First of all, caching should be disabled even for the cron run case to exclude this.

To avoid showing an empty page to the user the if-clause must be changed. However, I'm not aware of any reliable method to check if the page load is initiated from cron. Sth. like
  if (request_uri() == '/cron.php')  {
will exclude false positives and catch the regulra cron runs. But it will miss manual cron runs or any other call to drupal_run_cron from a user function or page.

I'm not sure what happens when we miss a cron run: I thought that the page shouldn't be returned but redirected, so that the content is never indexed for search. Is that correct? I guess it wouldn't be too bad to miss some cron runs as long as that doesn't lead to indexing protected content for search. But I'm not sure.

Showing cached empty pages to the users instead of asking for a password is quite a problem at our site, so I set this to critical.

Comments

#1

Status:active» needs review

I might have found a solution. It depends wether you only intend to keep pages from cron jobs in general or just from being indexed for search. The comment in the module seems to imply the latter one. If that's right, please test the patch.

Just before _node_index_node builds the node body, it set's $node->build_mode to NODE_BUILD_SEARCH_INDEX, so we can check for it in nodeapi('view') and empty the node.

This way we don't have to care about cron_semaphore etc. and won't run into empty pages or cached pages even when cron is stuck.

AttachmentSize
protected_node_prevent_indexing.patch 891 bytes

#2

I tried out the patch and it looks fine to me.

#3

Frank Steiner, Cyberwolf,

Does that actually work with boost?

I would imagine that we'd get the same problem with any protected node if it were cached earlier with boost. There is a hook in boost to avoid that, but if this patch already does what is necessary, we should not add unnecessary code.

Thank you.
Alexis

#4

Assigned to:Anonymous» tolmi

#5

I got my answer in regard to Boost.
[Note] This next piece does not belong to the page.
Calculated properties

tetragonal ordered ScHf₀.₅Zr₀.₅IrCo (P4̄m2, tetragonal) was studied in DFT (r2SCAN) (remark: doubtful: it includes the strain energy of another functional's geometry), where its energy of mixing from ScHfIrCo and ScZrIrCo in the F-43m structure equals 100.3 meV/atom.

It does not work. Boost still caches everything. I guess that's because the test is very specific to the search and/or CRON and not an anonymous user visiting a page.

I posted a patch for boost here: #829994: Boost caches content once an anonymous user sees it

Thank you.
Alexis

#6

Assigned to:tolmi» Anonymous
Status:needs review» fixed

Hi Frank,

This is fixed. Boost was a different problem altogether.

Thank you for the patch, that's what is checked in 8-)
Alexis Wilke

See: http://drupalcode.org/project/protected_node.git/commit/e94ae30

P.S. Actually, that CRON test could be TRUE any time CRON was running, not just when it is stuck! So that was a much bigger problem ("easily" discovered when CRON was getting stuck, obviously.)

#7

Status:fixed» closed (fixed)

Automatically closed -- issue fixed for 2 weeks with no activity.